> But anyway, I have never been satisfied. Wind noise is always
> audible, even in small wind and when mics are close to the ground.
Windshield design is quite complex. If you place the best windshield
in turbulent air it will create noise from the energy in the
turbulence. There is often less turbulence low down - and in general
lower windspeeds as well - but behind an object like a tree or other
obstacle, the air can be quite turbulent.
Turbulent air has vortices - like smoke rings - which are fairly
stable and don't produce noise on their own. When a vortex meets a
fixed object, its enregy is released as LF noise.
The windshield itself must produce minimum turbulence by having as
rounded a shape as possible all over, not just it front of the mic.
Avoid all sharp corners or sharp curves. Make sure a stand or support
is not producing turbulence.
The outer cover should be a thin as possible to preserve high
frequencies. For the same reason there should be only one wind
barrier. This outer layer acts as a high pass filter, giving a bass
roll-off, including zero frequency. Test materials by trying to blow
through them - there should be some resistance to ait passing through.
False fur is fairly transparent to sound but it can affect the
frequency response, but helps to minimise secondary turbulence.
Using a foam gag inside a larger windshield does little to help
because, in there, the wind has already been converted to noise, and
it can spoil a frequency response which cost a lot of money.

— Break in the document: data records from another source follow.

DFT results

Compound  Space group  Theory  Lowest optical-branch frequency at the BZ center (negative for an imaginary mode) [cm-1]
ordered In0.25Ga0.5Al0.25Sb0.5As0.5  Cm, monoclinic  GGA-PBEsol  42.86
CsSnH  Ama2  r²SCAN  38.50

DFT results

| crystal | symmetry | system | method | remark | theoretical smallest direct gap [eV] | lab value |
|---|---|---|---|---|---|---|
| HfOTe | P4/nmm | - | ωB97X | - | 6.380 | - |
| In$_{2}$S$_{3}$ | Imm2 | +2% uniaxial deformation along [100], cell otherwise fixed | HSE12 | - | 2.268 | unstrained In2S3 (β, tetragonal, spinel type, I41/amd): smallest direct gap = 2.03 eV |
| Sc$_{5}$AlN$_{6}$ | Pmmm | - | PBEsol | doubtful: the gap is so narrow that the bands may be crossed or inverted | 0.050 | - |
| Hf$_{2}$PtS$_{4}$Se$_{2}$ | P3m1 | - | rSCAN | - | 1.361 | - |
| Ba4CaTe5 | I4/mmm | on the lattice of Sr4CaTe5 | PBEsol | - | 1.050 | - |
| CN | Pnnm | - | GLLB-SC | - | 6.064 | - |
| NiPdAg$_{2}$O$_{4}$ | P2/m | (001) biaxial strain, ε = -1% | HSE06 | - | 1.327 | - |
| MgPbF6 | R-3 | - | HSE06 | - | 5.590 | - |
| ordered GaP$_{0.6}$Sb$_{0.4}$ | I$\bar{4}$m2 | - | HSE06 | - | 1.042 | - |
| SrLa2TiO6 | R-3 | on the lattice of CaLa2TiO6 | r2SCANh | - | 4.954 | - |
| BeMg3Se2Te2 | Pmm2 | - | HSE06 | - | 2.883 | - |
| In$_{4}$BP$_{5}$ | R3m | lattice fixed to that of Ga$_{4}$BP$_{5}$ | HSE06 | doubtful | 0.527 | - |
| CsClF$_{2}$ | C2/m | - | HSE06 | - | 5.761 | - |
| SrMgAsI | R$\bar{3}$m | - | HISS | - | 3.284 | - |
| Hf$_{2}$SnS$_{4}$Se$_{2}$ | P$\bar{3}$m1 | - | HSE06+D3 | - | 1.757 | - |
| YSc$_{3}$O$_{8}$ | Cm | (010) biaxial strain, ε = -0.8% | r2SCAN0 | - | 6.692 | - |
Calculated properties

When AsRhTe (No. 61) is calculated with r2SCAN+rVV10, the magnetic moment is 0.0 μB/atom. We ran DFT (r2SCAN) on BrCuMn₃Te₃ (No. 194) and found that its magnetic moment is 0.0 μB/atom.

With a mic with an extended LF response, it is worth using a bass
roll-off to avoid LF overloading. There is no point in recording
frequencies you don't use later. With digital recording, you can put
back LF without losing quality.
The other source of rumble is the windshield itself which is a matter
of design. It is important to avoid resonances in the shield and
If you want to record wind, that is one of the most difficult things
to record. We hear wind turbulence caused by our ears and head, but
good results can be had from wind in trees or blowing through a bush.